We offered the summer camp this summer and a little over a week ago we took seven kids on a 10 hour van ride to the far nether regions of North Dakota to root around in the famous Hell Creek Formation. (Okay, famous to other geeks, geologists and paleo-types.)

We worked with Marmarth Research Foundation and the week was tons of fun. Fossil wise we found many pieces of trionychid turtles and parts of another species of turtle I need to identify. We found champsosaur bones, a hadrosaur femur, a triceratops femur, a triceratops tooth, a dromeosaur tooth, fossil trees, crocodile teeth, freshwater ray teeth, triceratops frill and more. The pictures tell a good story so let's start there.

We set out on Sunday for the 10 hour ride to Marmarth, ND. The highlight of the trip was of course stopping at the Middle Spunk rest stop in Minnesota (purely because of the name) and stopping to gawk at Salem Sue the world's largest holstein cow statue in New Salem, ND. That's six tons of reinforced fiberglass in the shape of a cow up there on that butte. She's actually the world's largest fiberglass animal. Okay so the picture is awful. Follow the link for up close giant cow bliss.

We arrived in Marmarth just in time for some Tater Tot hotdish. We found this quite hilarious as we were joking with the kids that dinner would be tater tot hotdish and there it was like culinary destiny. Little did we suspect at the time (how foolish) that hotdish would grace our lips at several dinners. The only one that was vile was the chow mein hotdish, the rest were edible. Oh I now wish I had a photo of the tater tot hotdish! There were some folks there from the east coast who were completely perplexed by the hotdish phenomenon. The term casserole was only slightly less alien.

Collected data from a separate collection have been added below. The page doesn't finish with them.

Be2ZnHgS4 (#111) (biaxial ε∥ = +0.5%, (001) plane) was studied in DFT (LDA), where its volume per atom equals 17.4 Å³/atom.
Within r2SCAN+D4, Cs2InCl5 (#107) is found to have a computed minimum direct energy gap of 4.099 eV.
Within LAK, RuCuZn (#129) (remark: doubtful: it includes the strain energy of another functional's geometry) is found to have a formation energy per atom of -0.05 eV per atom.
GeSn4C (#8) was studied in hybrid DFT (HSE06), where its volume per atom equals 25.5 Å³/atom.
ScInY2N4 (#12) was studied in DFT (r2SCAN), where its computed bandgap equals 1.35 eV.
Within hybrid DFT (HSE06), Mg3VO4 (P2/c) (-3.6% biaxial strain in the (100) plane, other dimensions held) (remark: without LO-TO splitting) is found to have a top zone-centre optical mode of 651 1/cm.
RhCu2In (#123) was studied in r2SCAN+D3(BJ)-ATM+SOC, where its DOS within ~0.2 eV of EF equals 0.234 states/eV per atom and its mean Fermi speed equals 6.946 10⁵ m/s.
CsRb2LiF4 (#44) was studied in hybrid DFT (HSE06), where its computed bandgap equals 6.99 eV.
Within DFT (r2SCAN), Pb2Sn3HgSe6 (Cm) is found to have a lowest optical phonon frequency at Γ (imaginary shown as negative) of 31.42 1/cm.
Within DFT (r2SCAN), Ga2S2Te (#9) (+3% uniaxial strain parallel to [100]) is found to have a lowest optical phonon frequency at Γ (imaginary shown as negative) of 54.51 1/cm.
Within GAM, RbNaZn2Sb2 (P-3m1) is found to have a computed minimum direct energy gap of 0.303 eV.
Al2WO6 (P-31m) (-3.6% biaxial strain in the (0001) plane, other dimensions held) was studied in DFT (r2SCAN), where its mean NN distance equals 1.845 Å, its minimum distance from Al to its nearest neighbors equals 1.839 Å and its maximum first-shell bond length around aluminum equals 1.839 Å.
Ta4As5P3 (#1) was studied in hybrid DFT (HSE06), where its computed bandgap equals 0.00 eV.
Co2C (Pnnm) (-0.75% biaxial strain in the (001) plane) was studied in DFT (r2SCAN), where its lowest optical phonon frequency at Γ (imaginary shown as negative) equals 144.5 1/cm.
Ba2Y2AsP (#74) was studied in hybrid DFT (HSE06), where its DOS within ~0.4 eV of EF equals 0.618 states/eV per atom.
Within hybrid DFT (HSE06), Heusler MnFe2Si (remark: doubtful: the cells may be in different spin or electronic states, so their differences needn't come from the stated change) is found to have a DOS within ~0.2 eV of EF of 0.659 states/eV per atom, a near-EF spin polarization of -60.35 % and a largest on-site spin moment of 3.411 μ_B.
Mg4SbAs7 (P1) was studied in RS-DDH, where its computed bandgap equals 1.53 eV.
NaRuF6 (#148) (biaxial ε∥ = +0.5%, (0001) plane) was studied in DFT (PBEsol) (remark: doubtful: it relaxed to a cell whose proportions differ from the given one's by over 8%; without LO-TO splitting), where its top zone-centre optical mode equals 652 1/cm.
Within hybrid DFT (HSE06), NaAgLiSb (#186) (biaxial ε∥ = -1%, (0001) plane) is found to have a computed minimum direct energy gap of 0.324 eV, a ΔE vs. the undeformed cell of 1.395 meV atom⁻¹ and an average in-plane stress (tensile positive) of -0.948 GPa.
Within DFT (r2SCAN), Ga3AlP2As2 (#25) (1 GPa) is found to have a volume per atom of 21.3 Å³/atom.
Au3In (#59) was studied in MS0, where its volume per atom equals 17.7 Å³/atom. Measurements on it find a volume of 17.98 Å³/atom (diffraction).
Within hybrid DFT (HSE06), Be3Hg2ZnS6 (P3m1) is found to have a computed minimum direct energy gap of 1.325 eV.
Within WC, BaSrLa2Pt8 (#71) (remark: doubtful: it includes the strain energy of another functional's geometry) is found to have a formation energy per atom of -0.80 eV per atom.
Within PBEsol on HSE06 bands with spin–orbit coupling, K2MgCdAs2 (#115) is found to have a direction-averaged μe at 300 K of 555.5 cm2/V·s, a μe in the basal plane at 300 K of 609.3 cm2/V·s, a μe along c at 300 K of 448.1 cm2/V·s, a hole mobility at 300 K averaged over x, y and z of 32.58 cm2/V·s, a hole mobility in the ab plane at 300 K of 47.87 cm2/V·s and a hole mobility along the c axis at 300 K of 1.987 cm2/V·s.
Within DFT (PBEsol), Sr5MgO6 (#12) is found to have an isotropic shear modulus μ (Hill approximation) of 56.67 GPa, a Hill Young's modulus EH of 142.3 GPa, a Poisson's ratio (Hill) of 0.256, a longitudinal acoustic velocity (polycrystalline average) of 5.910 km s⁻¹ and a polycrystalline shear wave velocity of 3.385 km s⁻¹.
Within MACE-MPA-0 (machine-learned potential), Al2MoNi (#65) is found to have a volume per atom of 13.6 Å³/atom.
Ga2Al3N5 (#160) was studied in MACE-MPA-0 (machine-learned potential), where its elastic tensor component C44 equals 93.47 GPa, its Poisson's ratio (Hill) equals 0.250, its estimated Vickers hardness (empirical correlation) equals 16.15 GPa, its longitudinal acoustic velocity (polycrystalline average) equals 8.581 km s⁻¹, its polycrystalline shear wave velocity equals 4.952 km s⁻¹ and its Debye temperature from elastic wave velocities equals 734.7 K.
Li2AgAsS4 (I-42m) was studied in PET-OMat-S (machine-learned potential), where its volume per atom equals 21.3 Å³/atom.
Within DFT (r2SCAN), Ti3Zn (#139) is found to have a ρλ perpendicular to the c-axis of 14.99 10⁻¹⁶ Ω m² and a ρ0 × λ (∥ c) of 16.46 10⁻¹⁶ Ω m².
Within MACE-MPA-0 (machine-learned potential), Ag2AuTlTiO4 (#111) (remark: without LO-TO splitting) is found to have a top zone-centre optical mode of 586 1/cm.
ZrCu2Ni2Ga (#44) ((001) plane strained biaxially by +1%, remaining dimensions unchanged) was studied in PET-OMat-S (machine-learned potential), where its lowest optical phonon frequency at Γ (imaginary shown as negative) equals 51.76 1/cm.
Within DFT (PBEsol), HfTe4 (#124) (remark: without LO-TO splitting) is found to have a top zone-centre optical mode of 170 1/cm.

That night we got our room assignments in the Marmarth Bunkhouse. The bunkhouse was built for railway workers back in the old days. As far accommodations for a dinosaur dig this was posh. Most digs involve sleeping in tents so this was nice. There was a phone, showers, private rooms and satellite TV. Weirdly, the kids all wanted to watch shows about serial killers while I preferred spongebob. Go figure.

Monday morning we headed out to a site where kids a few years ago uncovered a hadrosaur femur. There is still probably more of the dino inside the hillside but a LOT of rock would have to be removed to get at it. Maybe someday, but for now there are easier quarry. I found one of my first cool things here. It was a little piece of a trionychid turtle. It was thrilling but little did I know I would be seeing thousands of such parts in the next few days. This site was also home to many many modern rodent bones as a large owl roosted in the area and the ground was littered with bones and owl pellets. Our leader, Doug Hanks, showed us a profile of the rock in the area and taught us how to read the record of what had happened there.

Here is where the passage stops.